Kemi Badenoch and Robert Jenrick are in the final days of campaigning in the contest to succeed Rishi Sunak as the party’s leader.

The winner is due to be announced on Saturday, almost four months after the party’s general election defeat that triggered Mr Sunak’s resignation.

Shadow work and pensions secretary Mel Stride told the PA news agency that he would like to see the “party coming together” in the coming days, while former party chair Richard Holden said that he hopes to see members “rallying around” the new leader.

Asked what he would like to see in the coming days, Mr Stride – who stood as a contender earlier in the contest – told the PA news agency: “Well, the party coming together.”

He added: “Whoever wins this contest – we’ll know on Saturday – I have no doubt that I and my colleagues will be rallying around whoever is the winner of that contest so that we can get our policy platform together, get out there … and work our way back into political contention and get this disastrous government out, and win the next general election.”

The contest has been under way since the summer, with six contenders, including Mr Stride, being put to MPs and eventually being reduced down to the final two.

Earlier in the autumn, Mr Jenrick had called for the contest to be shortened so that the winner could be in place to respond to Rachel Reeves’ Budget on Wednesday.

Mr Stride said he thought there are “pros and cons” to the long timetable, but added: “Personally I don’t think it’s been a bad thing that it’s been a long contest, because I think it allowed everybody a real opportunity to set out their stall.”

He went on: “The important thing is that we will have a result on Saturday and we will unite as a party and move forward.”

Mr Holden, who is backing Mr Jenrick in the contest, was the chair of the party when it was defeated in July’s general election.

He told PA that after Saturday’s result that “whoever wins the leadership contest”, he hopes to see the party “rallying around the new leader and uniting” for the sake of opposition.

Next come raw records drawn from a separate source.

Relaxed structures: Co7Pd2Ni5

The amount of Al in Co7Pd2Ni5 was varied, by putting it in place of one Co atom (site 6 of 7) in cells of 42 and 14 atoms. In each cell the atoms and the lattice relaxed.

Al substituting for Co (site 6 of 7) in Co7Pd2Ni5 (P3m1), 4.76% Al, spin-polarized, relaxed in PBEsol:
{"group": "P31m", "cell": {"a": 4.367, "c": 28.416}, "sites": [["Al", "1a", 0, 0, 0.7411], ["Co", "1a", 0, 0, 0.4648], ["Co", "1a", 0, 0, 0.603], ["Co", "2b", "1/3", "2/3", 0.4651], ["Co", "2b", "1/3", "2/3", 0.6027], ["Co", "2b", "1/3", "2/3", 0.7422], ["Co", "3c", 0, 0.333, 0.5341], ["Co", "3c", 0, 0.3335, 0.3968], ["Co", "3c", 0, 0.3362, 0.8119], ["Co", "3c", 0, 0.3383, 0.671], ["Ni", "1a", 0, 0, 0.0346], ["Ni", "1a", 0, 0, 0.1895], ["Ni", "1a", 0, 0, 0.328], ["Ni", "2b", "1/3", "2/3", 0.0344], ["Ni", "2b", "1/3", "2/3", 0.1894], ["Ni", "2b", "1/3", "2/3", 0.328], ["Ni", "3c", 0, 0.3331, 0.9662], ["Ni", "3c", 0, 0.3335, 0.2582], ["Pd", "1a", 0, 0, 0.888], ["Pd", "2b", "1/3", "2/3", 0.8887], ["Pd", "3c", 0, 0.3333, 0.112]]}

Al substituting for Co (site 6 of 7) in Co7Pd2Ni5 (P3m1), 14.3% Al, spin-polarized, relaxed in PBEsol:
14
Lattice="2.5487 0 0 -1.2744 2.2072 0 0 0 28.1327" pbc="T T T"
Ni 1.274 0.736 0.962
Pd 0 0 3.143
Ni 1.274 0.736 5.321
Ni 0 0 7.256
Ni 1.274 0.736 9.227
Co 0 0 11.166
Co 1.274 0.736 13.087
Co 0 0 15.046
Co 1.274 0.736 16.975
Co 0 0 18.896
Al 1.274 0.736 20.868
Co 0 0 22.828
Pd 1.274 0.736 24.981
Ni 0 0 27.172

Relaxed structures from a DFT study of interstitial C at the Σ5 (310)[001] symmetric tilt grain boundary in fluorite CoSi2

They can include metastable forms and reference structures, such as a clean host or a free molecule. Learned potentials proposed many of the starting structures, and made any amorphous part.

A periodic cell (CCo58Si116), relaxed in r2SCAN with the first 30 atoms held:
175
Lattice="10.6311 0 0 0 8.4046 0 0 0 24.8159" pbc="T T T"
Co 2.725 0.786 0.029
Si 3.656 7.072 0.006
Co 8.019 0.847 0.064
Si 0.061 6.964 0.959
Si 1.296 2.67 1.147
Si 9.299 2.707 1.142
Si 6.72 2.503 1.173
Si 3.938 2.69 1.153
Co 5.468 6.508 1.215
Co 7.831 4.404 1.833
Si 4.041 0.046 1.969
Si 6.635 0.032 1.978
Si 9.235 0.237 1.963
Si 1.421 0.259 1.953
Co 2.629 4.325 1.968
Co 8.079 4.057 22.852
Si 1.355 8.123 22.975
Si 9.35 8.109 22.986
Si 1.401 2.174 23.518
Si 9.254 2.189 23.509
Co 5.449 6.568 23.541
Si 6.733 2.352 23.583
Si 3.936 2.537 23.591
Co 0.077 6.292 23.7
Co 10.608 3.738 24.37
Si 6.377 4.64 24.621
Co 4.04 4.792 24.641
Si 8.87 5.306 24.746
Si 1.798 5.151 24.792
Si 7.248 7.15 24.793
Co 5.316 1.774 2.719
Co 10.609 1.851 2.8
Si 1.357 5.991 2.815
Si 9.263 5.995 2.775
Si 3.979 5.963 2.871
Si 6.683 6.006 2.998
Si 9.243 3.529 3.607
Co 2.657 7.712 3.631
Si 1.341 3.505 3.658
Si 3.983 3.466 3.665
Si 6.623 3.476 3.651
Co 8.01 7.72 3.666
Co 10.6 5.183 4.442
Si 1.313 0.977 4.487
Si 4.003 0.973 4.486
Si 6.636 0.972 4.496
Si 9.315 0.998 4.503
Co 5.315 5.141 4.55
Co 2.654 2.634 5.336
Co 7.972 2.657 5.309
Si 1.319 6.854 5.315
Si 3.986 6.853 5.327
Si 9.307 6.861 5.348
Si 6.655 6.861 5.363
Si 1.316 4.342 6.137
Co 5.325 0.13 6.182
Co 10.62 0.134 6.165
Si 3.976 4.305 6.183
Si 6.68 4.336 6.198
Si 9.307 4.338 6.168
Si 1.321 1.805 7.019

Mr Holden was speaking after Conservative MPs had gathered in Westminster opposing the Government’s changes to the winter fuel allowance.

He said: “That’s why events like today are so important to really provide that strong opposition to what the Labour government is doing and then over time, set out that manifesto for the future to win back the trust of the British people and to really provide a forward positive-looking vision of where we want the country to go long-term.”

Mr Jenrick and Ms Badenoch are campaigning to secure the support of party members before the ballots close later this week.

In the wake of the row over reparations during the Commonwealth Heads of Government meeting last week, Mr Jenrick has said that former British colonies owe the UK a “debt of gratitude” for the “inheritance” that has been left.

Writing in the Daily Mail on Tuesday, Mr Jenrick said: “I’m not ashamed of our history. It may not feel like it, but many of our former colonies – amid the complex realities of Empire – owe us a debt of gratitude for the inheritance we left them.”

Asked if Sir Keir Starmer agreed with the leadership contender, the Prime Minister’s official spokesman said: “No and as you’ve heard from the Prime Minister at the Commonwealth Heads of Government Meeting, we should be clear from the outset that the slave trade, slave practice, was abhorrent and that is an important starting place.”

He added: “The UK’s position on this is to look forwards, not backwards, on these issues, and work on the shared challenges that countries in the Commonwealth face, from climate change to increased trade and growth.”

Meanwhile, Ms Badenoch told Times Radio that the party is at a “crossroads” with “one chance to get this right”.

Asked about whether she thought there was a “whiff of impropriety” about the other contender, she said she was “not interested” in talking about Mr Jenrick, and added: “What I’m saying is that we have lost the election because the public have lost trust in Conservatives.”

She added: “We have lost trust with the public and if we’re going to get that back they are going to want somebody who has demonstrated integrity.”

In an interview with The Telegraph at the weekend, the North West Essex MP said: “With me you’d have a leader where there’s no scandal.

“I was never sacked for anything, I didn’t have to resign in disgrace or, you know, because there was a whiff of impropriety”.

Mr Jenrick was embroiled in a number of scandals during his time as housing, communities and Local government secretary while Boris Johnson was prime minister.

They included rows over his involvement in a housing development application by billionaire Richard Desmond, and criticism over the award of a £25 million government grant to his constituency.

He was dismissed from the job in September 2021.